Strangely Consistent

Theory, practice, and languages, braided together

November 26, 2008 — we come in peace! bzzz...

31 years ago today, a mysterious voice identifying itself as 'Vrillon', accompanied by a deep buzzing, broke into the broadcast of the local ITV station Southern Television to warn viewers of "the destiny of your race" and "so that you may communicate to your fellow beings the course you must take to avoid a disaster which threatens your world and the beings on other worlds around you". Wikipedia:

As the broadcast did not affect the video signal, it was difficult to detect its source, and the transmission disappeared at the end of what sounded like a prepared statement.
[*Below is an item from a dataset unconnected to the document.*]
[r2SCAN meta-GGA] AuNb6Ta in Pm-3, (221) surface plane: E_vac − EF = 3.75 eV
[r2SCAN meta-GGA] CrTa3Se6 in P6322: mass density = 8.78 g/cm^3, energy relative to competing phases = -1 meV per atom, atomisation energy per atom = 5.18 eV/atom, density of states at the Fermi energy = 0.29 per eV per atom
[r2SCAN meta-GGA] As4Ga2MgSn in I-4: enthalpy of formation = -0.41 eV/atom
[r2SCAN meta-GGA] Ni15PdAl4 in P4/mmm, (115) surface (remark: on (115), O next to Al and Ni, H to Ni): adsorption energy ΔE_ads of H2O dissociated into neighboring fragments, calculated with r2SCAN = -1.67 eV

Most observers have concluded that the broadcast was a hoax [no shit, Sherlock?], achieved by directing a powerful signal at the Hannington UHF transmitter.
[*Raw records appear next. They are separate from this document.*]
Simulation summary

r2SCAN gives Ba3Ta6Si4O26 [P-62m] a rms displacement along one axis at 298 K (Ba) of 0.089 Å, a rms displacement along one axis at 298 K (Ta) of 0.062 Å, a rms displacement along one axis at 298 K (Si) of 0.060 Å and a rms displacement along one axis at 298 K (O) of 0.088 Å.
r2SCAN predicts that tetragonal S3 Sr1 [P-421m] has a rms displacement along one axis at 298 K (Sr) of 0.121 Å and a rms displacement along one axis at 298 K (S) of 0.110 Å.
r2SCAN gives monoclinic Ba4 Ga2 O7 [P21/c] a rms displacement along one axis at 298 K (Ba) of 0.113 Å, a rms displacement along one axis at 298 K (Ga) of 0.083 Å and a rms displacement along one axis at 298 K (O) of 0.127 Å.
r2SCAN predicts that scheelite-type NaIO4 [I41/a] has a rms displacement along one axis at 298 K (Na) of 0.148 Å, a rms displacement along one axis at 298 K (I) of 0.103 Å and a rms displacement along one axis at 298 K (O) of 0.126 Å.
r2SCAN+U predicts that monoclinic Co5 O8 Sb1 [C2/c] has a rms displacement along one axis at 298 K (Co) of 0.072 Å, a rms displacement along one axis at 298 K (Sb) of 0.059 Å and a rms displacement along one axis at 298 K (O) of 0.075 Å.
r2SCAN gives hexagonal B1 Ba1 F2 Ga1 O3 [P63/m] a rms displacement along one axis at 298 K (Ba) of 0.090 Å, a rms displacement along one axis at 298 K (Ga) of 0.077 Å, a rms displacement along one axis at 298 K (B) of 0.080 Å, a rms displacement along one axis at 298 K (O) of 0.092 Å and a rms displacement along one axis at 298 K (F) of 0.113 Å.
r2SCAN gives cubic Au3 Ho3 Sb4 [I-43d] a rms displacement along one axis at 298 K (Ho) of 0.094 Å, a rms displacement along one axis at 298 K (Au) of 0.095 Å and a rms displacement along one axis at 298 K (Sb) of 0.084 Å.
r2SCAN+U predicts that monoclinic Mo3 O8 Sc1 Zn1 [Cc] has a rms displacement along one axis at 298 K (Zn) of 0.078 Å, a rms displacement along one axis at 298 K (Sc) of 0.073 Å, a rms displacement along one axis at 298 K (Mo) of 0.067 Å and a rms displacement along one axis at 298 K (O) of 0.080 Å.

While I don't condone this kind of hijacking, I sure would have liked to have watched that channel when it happened.

Having reset my sleep cycle last night to a reasonable set of endpoints, I am not fit to write sensible code today. Instead, I've been debugging a bit, cleaning up half of the test failures uncovered yesterday.

The first one turned out to be ignorable warnings, and the second one was a regression due to improvements in Rakudo, easily fixed.

The two remaining errors require closer inspection, and unless I feel like implementing something new, I will look at them tomorrow.

But first, спать. In the meantime don't forget to communicate to your fellow beings. Spread the love. Use Perl 6. Bzzz.